The fact is that a salary cap has always been a non-starter in negotiations with the MLB Players Association, which agreed to a competitive balance tax and threshold in the collective bargaining that followed the last players' strike in 1994.
This year, the threshold for player payroll is $162 million. Last year, when it was slightly lower, the Yankees and Tigers exceeded the threshold. Because the Yankees repeatedly spend over the threshold, they pay at the highest rate of 40 percent on the difference between the threshold and their actual payroll. That means if they spend $200 million this year, they will be taxed 40 percent of $38 million or about $15 million, the fair market price of another substantive player.

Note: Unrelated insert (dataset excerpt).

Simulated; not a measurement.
{"material": "amorphous Ga₀.₆Al₀.₄O₁.₅ on 4H-SiC", "family": "amorphous insulators on GaN and silicon carbide", "design": {"channel": "4H-SiC", "host": "Ga", "guest": "Al", "share": 0.4, "nitrogen": 0}, "what": "one periodic stack of amorphous Ga₀.₆Al₀.₄O₁.₅ and 4H-SiC(0001), with two interfaces", "formula": "Al18Ga28C120H24O81Si120", "method": "Quenched from the melt with the learned potential PET-MAD, and partly relaxed in r²SCAN with the channel's inner planes held. The barriers use this stack's line-up, HSE06 edges for the channel, and dielectric-dependent PBE0 edges for the vibrating glass. The channel is two mirrored halves, whose backs are capped with hydrogen and face each other across a gap.", "check_against_measurements": {"summary": "Barriers for holes were compared with 18 photoemission values from three groups, mostly of simple oxides on GaN. A change of insulator within one group's values was 0.63 eV off, against 1.03 eV for predicting no change, but among the metal oxides alone it was hardly better than predicting no change. Barriers for electrons failed the same check (1.6 eV off, no better than no change), and oxynitrides, the interface's own dipole and the other properties are unchecked.", "properties": {"barrier for holes": {"bar": "missed, with an error in a change of 0.63 eV, where 0.5 was allowed and predicting no change gives 1.03", "least_change_taken_as_resolved": "0.65 eV"}}, "failed": {"barrier for electrons": "an error in a change of 1.63 eV, against a bar of 0.50 and 1.60 for predicting no change"}}, "known_limit": "Against 12 measured cases on GaN and SiC, ten of this method's conduction edges were within about 0.8 eV, as often high as low. MgO's was about 3 eV too low, and that of an oxide of Al and Ti 1.5 eV too high. So a change in the barrier for electrons between insulators was no better than predicting none.", "caveats": ["By our own rule, a cell is partly crystallised if its cations' strongest Bragg peak is over half a perfect crystal's. Glassy ones have 0.15 to 0.4 of it, and some lie between.", "The hybrid's gaps of these glasses can miss those of real films by about 2 eV either way. Silica's is 9.9 eV against a measured 8.9 (Afanas'ev and Stesmans, 2000), and MgO's barriers on GaN are 2.3 eV for holes and 0.1 for electrons, against a measured 1.2 and 2.8 (Supardan and colleagues, 2019)."], "quench_ps": 13.8, "partly_crystallised": false, "strongest_bragg_peak_of_the_cations": 0.241, "barriers_ev": {"electrons": -0.409, "holes": 2.656}, "r2scan_gap_at_one_k_point_ev": 2.027, "largest_force_left_ev_angstrom": 0.146, "structure_from_learned_potential": {"lattice_angstrom": [[9.228, 5.328, 0.0], [-9.228, 5.328, 0.0], [0.0, 0.0, 44.958]], "sites_fractional": [["Si", 0.9963, 0.5011, 0.6092], ["Si", 0.1656, 0.8377, 0.6091], ["Si",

"[The tax] doesn't seem to stop them," Attanasio said on Wednesday. "But I don't blame the Yankees, I blame the system. The Yankees are playing within the rules of the system. This isn't sour grapes. You can't blame the team so you have to change the system. They have a lot of very intelligent business people there. I'm sure they're working within their economics."
The current Basic Agreement doesn't expire until Dec. 31, 2011. Selig's current contract as Commissioner expires a year later when he's 78 years old.
The fact that the union has always resisted a hard salary cap doesn't seem to faze Attanasio, who offered $100 million to Sabathia and just signed reliever Trevor Hoffman to a one-year deal that could pay him as much as $7.5 million. He projects the Brewers' payroll at $80 million.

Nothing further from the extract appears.